Based on the calculated PDF of the change in degradation level over time ƒ(ΔY_i) and the calculated distribution of the degradation level ƒ_i(y), the CDF of the predicted failure time distribution F_i(t) is calculated with Equation (14) where y denotes degradation level, t denotes time, D denotes a pre-defined failure threshold, and T_D denotes the failure time. That is, y_t=TD=D. The distribution of degradation level ƒ_i(y) has a complex form, making it is difficult to obtain the closed-form integration of the distribution of degradation level ƒ_i(y) in Equation (14). As such, a simulation method following the Trapezoidal rule may be utilized to calculate the integration of the distribution of degradation level ƒ_i(y) in Equation (14). Based on the calculated CDF of the predicted failure time distribution F_i(t), the failure probability of the material 12 and/or object 10 at a given time may be predicted.

F_i(t)=P(T_D<t)=1−∫₀^Dƒ_i(y)dy  (14)

The PDF of the predicted failure time distribution may also be calculated (e.g., based at least partially on calculated PDF of the change in degradation level over time ƒ(ΔY_i)). An expected failure time, an expected useful lifetime, a confidence interval of failure time, and/or the useful lifetime of the material 12 and/or object 10 may be predicted based on the PDF of the predicted failure time distribution. For example, (i) the expected failure time and/or the expected useful lifetime may equated to the time value at which the distribution mean occurs (e.g., if the distribution mean is 5 years, than the expected failure time and/or the useful lifetime of the material 12 and/or object 10 may be predicted to be 5 years) and/or (ii) the confidence interval of failure time and/or the useful lifetime may equal to time values including the time value at which the distribution mean occurs (e.g., if the distribution mean is 5 years and the standard deviation is 1 year, the confidence interval of failure time and/or the useful lifetime of the material 12 and/or object 10 may be predicted to be 4-6 years).

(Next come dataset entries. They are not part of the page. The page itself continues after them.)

[r²SCAN+rVV10] Im-3m Ta(110) on P-3m1 SnSe2(0001): shortest distance across = 2.52 Å, interface dipole = -0.59 eV
[r²SCAN+rVV10] P4/mmm TiAlN2(001) [rock salt (100)] on Fm-3m Ca(100): work of separation = 0.84 J/m², shortest distance across = 2.79 Å, contact potential = -1.20 eV
[r²SCAN+rVV10 with HSE06 band edges] silver(111)–ML MoSi2N4 interface (remark: this method failed a lab check: a barrier's change between two contacts, against spectra): electron barrier = 0.088 eV, hole barrier = 2.289 eV
[r²SCAN+rVV10] gold(111) bonded to magnesium fluoride (110) (remark: this method failed a lab check: a work of adhesion's change between two substrates): work of separation = 0.44 J/m², work of adhesion (at most twice the metal's surface energy) = 0.44 J/m², contact angle = 130 degrees
[r²SCAN with HSE06's opening] a-SiO2/largely crystalline HfO2 with a dipole layer of mixed oxide, 75% Li plus 25% Sr (remark: a learned potential made the glass): calculated slab gap = 4.979 eV
[r²SCAN+rVV10] cadmium germanium arsenide (110) with a magnesium silicon arsenide (110) overlayer: work of separation = 0.98 J/m², shortest distance across = 2.34 Å, interface dipole = -0.12 eV
[r2SCAN] interface between PdCu3 and 6H-SiC(0001): interface energy = 1.17 J/m²
[r²SCAN+rVV10 with HSE06 band edges] Pnma PtSi(100) on Pmn21 Cu2ZnSiS4(010) (remark: this method failed a lab check: a barrier's change between two metals on one substrate): electron barrier = 1.84 eV, hole barrier = 0.86 eV
[r²SCAN with HSE06 band edges] a-Al2O3 with a largely disordered Al3Sr metal gate, with 4.5 O/nm² at the interface (remark: a learned potential made the glass; doubtful): hole barrier = 5.275 eV
[r²SCAN+rVV10] BL TaCoTe2: normal stiffness = 61.6 GPa/nm, shear stiffness = 14.2 GPa/nm, gap between the layers' outermost nuclei = 2.757 Å
[r²SCAN+rVV10] gallium antimonide (110) with an AlInAs2(100) [zincblende (110)] overlayer: work of separation = 1.56 J/m², shortest distance across = 2.47 Å, interface dipole = 0.09 eV
[HSE06] Se_Si at the B-type NiSi2/Si(111) interface, 1.95×10¹⁴ cm⁻² (remark: an idealized interface; the same calculation in r2SCAN failed its lab check): segregation energy (from the interior of Si) = -1.23 eV, segregation energy (from the interior of NiSi2) = -1.31 eV, partition energy (inside NiSi2 less inside Si) = 0.08 eV, shift of the electron barrier (doped less clean) = -0.50 eV
[r²SCAN+rVV10] P63/mmc Nb4AlC3(0001) on Pm-3m TmIn3(111): work of separation = 3.53 J/m², shortest distance across = 3.03 Å, contact potential = 0.46 eV
[r²SCAN+rVV10] P63/mmc La(0001) on Fm-3m CaTe(100): shortest distance across = 3.45 Å, interface dipole = 0.65 eV
[r²SCAN+rVV10 with HSE06 band edges] P42/mnm Ti2N(110) on Fm-3m ZrO2(111) (remark: this method failed a lab check: a barrier's change between two metals on one substrate): electron barrier = 0.84 eV, hole barrier = 4.15 eV
[r²SCAN+rVV10] vertical MoTeSe/tin disulfide heterostructure of monolayers: binding energy = 14.90 meV/Å², spacing = 3.429 Å, interface dipole = 0.009 eV
[r²SCAN+rVV10] CaMg2As2(0001) with an Y3TaO7(110) overlayer: work of separation = 1.14 J/m², shortest distance across = 2.00 Å, interface dipole = -0.38 eV
[r²SCAN+rVV10] Fm-3m TaC(100) on Im-3m Fe(100): work of separation = 2.89 J/m², shortest distance across = 2.00 Å, contact potential = -0.10 eV
[r²SCAN+rVV10 with HSE06 band edges] Pm-3m Ti3AlC(100) on Pnma BaCu2Se2(100) (remark: this method failed a lab check: a barrier's change between two metals on one substrate): electron barrier = 0.62 eV, hole barrier = 1.07 eV
[r²SCAN+rVV10] nickel(001) bonded to zinc oxide (11−20): spacing = 1.77 Å
[r²SCAN+rVV10 with HSE06 band edges] P4/mmm PdHg(101) on Pa-3 PtP2(100) (remark: this method failed a lab check: a barrier's change between two metals on one substrate): electron barrier = 0.97 eV, hole barrier = 0.79 eV
[r²SCAN+rVV10] Pt3Sn(111) bonded to zinc oxide (11−20): spacing = 2.19 Å
[HSE06] Sn in place of Si at the interface of NiSi(101) on Si(111), 1.95×10¹⁴ per cm² (remark: an idealized interface; the same calculation in r2SCAN failed its lab check): energy relative to the main interface site (in place of Si, in the interior of Si) = 0.55 eV, energy relative to the main interface site (in place of Si, in the third atomic layer of Si) = 0.41 eV, energy relative to the main interface site (in place of Si, in the first atomic layer of NiSi) = 0.00 eV, energy relative to the main interface site (in place of Si, in the interior of NiSi) = 0.95 eV
[r²SCAN+rVV10] P63/mmc Ti2InN(0001) on F-43m SiGe(110) (remark: this method failed a lab check: work of separation): work of separation = 3.95 J/m²
[r2SCAN] interface between titanium aluminide and InGaAs2(001): interface energy = 0.30 J/m²
[r²SCAN with hybrid band edges] amorphous Nb0.8Ti0.2O2.06N0.23 on 4H-SiC (remark: a learned potential made the glass): hole barrier = 1.671 eV
[r²SCAN+rVV10] nickel disilicide (110) with a cubic lanthanum aluminate (110) overlayer (remark: this method missed its lab check): electronic permittivity of the film along the normal = 4.47
[r²SCAN with hybrid band edges] 4H-SiC with an a-Sc0.6Ca0.4O1.3 overlayer (remark: a learned potential made the glass): hole barrier = 2.098 eV
[r²SCAN+rVV10] P-31m Ta2N(10-10) on Pnma SrCaSi(001) (remark: this method failed a lab check: work of separation): work of separation = 2.02 J/m²
[r²SCAN+rVV10] potassium sulfide (111) with a gallium selenide (0001) [P63/mmc] overlayer: work of separation = 0.19 J/m², shortest distance across = 3.32 Å, interface dipole = 1.09 eV
[r²SCAN+rVV10] titanium dioxide (101) [I41/amd] with a tantalum(110) overlayer: shortest distance across = 1.96 Å, interface dipole = -0.02 eV
[HSE06 with spin–orbit coupling] AlSb/InAs0.8125Sb0.1875 on InAs(001): electron barrier from the first layer into the second = -1.302 eV, hole barrier from the first layer into the second = -0.006 eV, calculated first layer's gap = 1.419 eV, calculated second layer's gap = 0.112 eV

The nonlinear degradation model and the degradation-based reliability analysis method 100 disclosed herein greatly outperform multiple existing models and methods, such as the linear degradation model described in “Si, W., Q. Yang, and X. Wu, Material degradation modeling and failure prediction using microstructure images. Technometrics, 2019. 61(2): p. 246-258” and the random drift IG model described in “Ye, Z.-S. and N. Chen, The inverse Gaussian process as a degradation model. Technometrics, 2014. 56(3): p. 302-311”. The aforementioned linear degradation model can only handle degradation processes having a linear trend, which significantly reduces its real-world applicability since most degradation processes follow nonlinear trends. Conversely, the nonlinear degradation model disclosed herein is not limited in this manner and can effectively model degradation processes that have a nonlinear trend. The disclosed nonlinear degradation model also outperformed the linear degradation model and the random drift IG model in terms of model fit and accuracy. The Akaike information criterion (AIC) value is generally used to compare different models for model fitting. A lower AIC value indicates a model fits the data set better. In conducted studies, the disclosed nonlinear degradation model had a lower AIC value than both the linear degradation model and the random drift IG model, indicating that it fit the test data set better than the linear degradation model and the random drift IG model. When the PDFs of the predicted failure time distributions for the three models were calculated and compared, the disclosed nonlinear degradation model had the lowest variance and a mean (which may be considered representative of the predicted useful lifetime) that was closest to the observed lifetime of the test object. This indicates that the disclosed nonlinear degradation model was more accurate than both the linear degradation model and the random drift IG model.

Various examples/embodiments are described herein for various apparatuses, systems, and/or methods. Numerous specific details are set forth to provide a thorough understanding of the overall structure, function, manufacture, and use of the examples/embodiments as described in the specification and illustrated in the accompanying drawings. It will be understood by those skilled in the art, however, that the examples/embodiments may be practiced without such specific details. In other instances, well-known operations, components, and elements have not been described in detail so as not to obscure the examples/embodiments described in the specification. Those of ordinary skill in the art will understand that the examples/embodiments described and illustrated herein are non-limiting examples, and thus it can be appreciated that the specific structural and functional details disclosed herein may be representative and do not necessarily limit the scope of the embodiments.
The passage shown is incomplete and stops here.